Database & Analysis
Normalized relational schema with NER, co-occurrence networks and engagement modeling
Continuous Update Pipeline
How It Works
The PostgreSQL schema contains 4 core tables (videos, comments, video_transcripts, transcription_speakers) and 2 processed variant tables (comments_processed, transcription_speakers_processed) that add sentence-level tokenization, NER entities as JSONB columns, and 40+ ML prediction columns. Data flows from upstream CSV intermediaries through a SQLAlchemy ingestion pipeline with type validation, deduplication, and referential integrity checks. Indexes are optimized for temporal queries (upload date) and channel-level aggregations.
A fine-tuned CamemBERT NER model extracts persons, organizations, and locations from every sentence in both transcripts and comments. Entities are stored as JSONB arrays (e.g., {"PER": ["Macron", "Le Pen"], "ORG": ["RN"]}) enabling efficient JSON path queries and full-text search. The NER pipeline processes approximately 10,000 sentences per second on GPU, completing the full corpus in under 5 hours.
Entity co-occurrence networks are built using NetworkX and iGraph: nodes represent entities, edges connect entities mentioned in the same sentence, and edge weights reflect co-occurrence frequency. The Leiden community detection algorithm identifies clusters of related entities (political figures, media organizations, geographic regions). OLS regression models (via statsmodels) then test hypotheses about the relationship between discourse features and engagement, controlling for channel fixed effects and temporal trends.
Click each card above to expand details
The final stage integrates all upstream outputs (video metadata, comment trees, speaker-labeled transcripts, and 40+ columns of NLP predictions) into a normalized PostgreSQL database with six tables. The schema is designed for analytical flexibility: a single SQL query can join a video’s metadata (views, likes, upload date, political orientation) with the sentence-level NLP annotations of its transcript and the NER entities mentioned by each speaker. The database currently holds over 15 million sentence-level rows and supports the interactive dashboards on this website.

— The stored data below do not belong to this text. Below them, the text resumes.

| formula | symmetry | system | theory | remark | result | measured |
|---|---|---|---|---|---|---|
| potassium cadmium trichloride | No. 221 | - | revPBE+D3(BJ) | - | theoretical min. direct gap 2.512 eV | - |
| Al5P4Bi | No. 82 | - | revPBE+D3 | - | V/N 22 A^3/atom | - |
| C36 Laves phase NbCo2 | - | pressurized to 20 GPa | r2SCAN | - | density of states N(E) averaged over approximately E_F ± 0.4 eV 1.299 states/eV per atom | - |
| Co3InN | No. 221 | - | revPBE | - | theoretical band gap 0.0 eV | - |
| Zr9V4Rh | No. 194 | - | PBE | - | V/N 20 A^3/atom | - |
| LuInGaAlO6 | Cm | +2.4% uniaxial strain along [010] | PBEsol | - | theoretical band gap 1.9 eV | - |
| WMo2Si6 | No. 21 | -4.5% biaxial strain in (001), no Poisson relaxation | PBE | - | strain energy 98.29 meV/atom; mean in-plane normal stress in the tension-positive convention -29.00 GPa | - |
| Zn2SSe | No. 156 | pressurized to 2 GPa | r2SCAN+D3(BJ) | - | minimum optical phonon frequency ω_min at the Γ point (imaginary modes negative) 45.28 cm^-1 | - |
| NbWMo2Se8 | P-6m2 | - | r2SCAN | doubtful: it includes the strain energy of another functional's geometry | formation energy from the elements -0.7 eV atom⁻¹ | - |
| FeB-type YNi | - | - | PBEsol | - | density of states N(E) averaged over approximately E_F ± 0.2 eV 0.755 states/eV per atom; T_m 1348 K | melting point = 1070 °C (FeB type) |
| AgCuSn8 | No. 21 | - | PET-MAD-S 1.6 (machine-learned potential) | - | formation energy from the elements 0.1 eV atom⁻¹ | - |
| Ti4Pt3NiGe4 | R3m | - | PBEsol | - | formation energy from the elements -0.8 eV atom⁻¹ | - |
| HfSiC2 | No. 186 | (0001) biaxial strain, ε = +0.5% | LDA | - | V/N 13 A^3/atom | - |
| AlB4N3As2 | No. 8 | pressurized to 2 GPa | r2SCAN+D3(BJ) | - | unit cell dimension a 7.958 Å; lattice parameter b 6.630 Å; c lattice constant 5.007 Å; calculated density 3.465 g/cm3; average nearest-neighbor distance ⟨d_NN⟩ 1.585 Å; minimum distance from B to its nearest neighbors 1.411 Å | - |
| Li2TaNbO6 | No. 146 | (0001) biaxial strain, ε = +3.6% | HSE06@PBE | - | theoretical min. direct gap 5.353 eV | - |
| ferrous chloride | No. 136 | (001) biaxial strain, ε = -0.8% | PBE | not the ground state; doubtful | density of states N(E) averaged over approximately E_F ± 0.2 eV 1.188 states/eV per atom; strain energy 0.299 meV/atom | - |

Beyond storage, this stage performs two major analytical enrichments. Named Entity Recognition (NER) uses a fine-tuned CamemBERT NER model combined with spaCy’s pipeline to extract persons (PER), organizations (ORG), and locations (LOC) at the sentence level across both transcripts and comments. Entities are stored as JSONB arrays, enabling efficient full-text and JSON path queries. Co-occurrence network analysis then maps relationships between the most frequently mentioned entities using NetworkX and iGraph, with community detection via the Leiden algorithm revealing clusters of co-mentioned figures and institutions. Finally, OLS regression models examine how discourse features (ideology scores, hate speech prevalence, entity mentions) predict audience engagement metrics.
Concrete Example
From Entity Extraction to Engagement Modeling
NER processing on a single far-right channel’s 800 video transcripts extracts 12,400 unique person mentions, 3,200 organization mentions, and 2,100 location mentions. The co-occurrence network for this channel reveals a dense cluster around political figures frequently discussed together (e.g., Emmanuel Macron, Marine Le Pen, Éric Zemmour), connected by an edge weight proportional to how often they appear in the same sentence. Leiden community detection identifies 7 thematic clusters. An OLS regression then shows that videos with above-median mentions of "immigration + security" entities receive 23% more views than the channel average (p < 0.01), while "scientific rhetoric" mentions have no significant effect on engagement.
Tools Used
Database Schema
Six tables in a normalized relational schema, from raw metadata to sentence-level NLP annotations.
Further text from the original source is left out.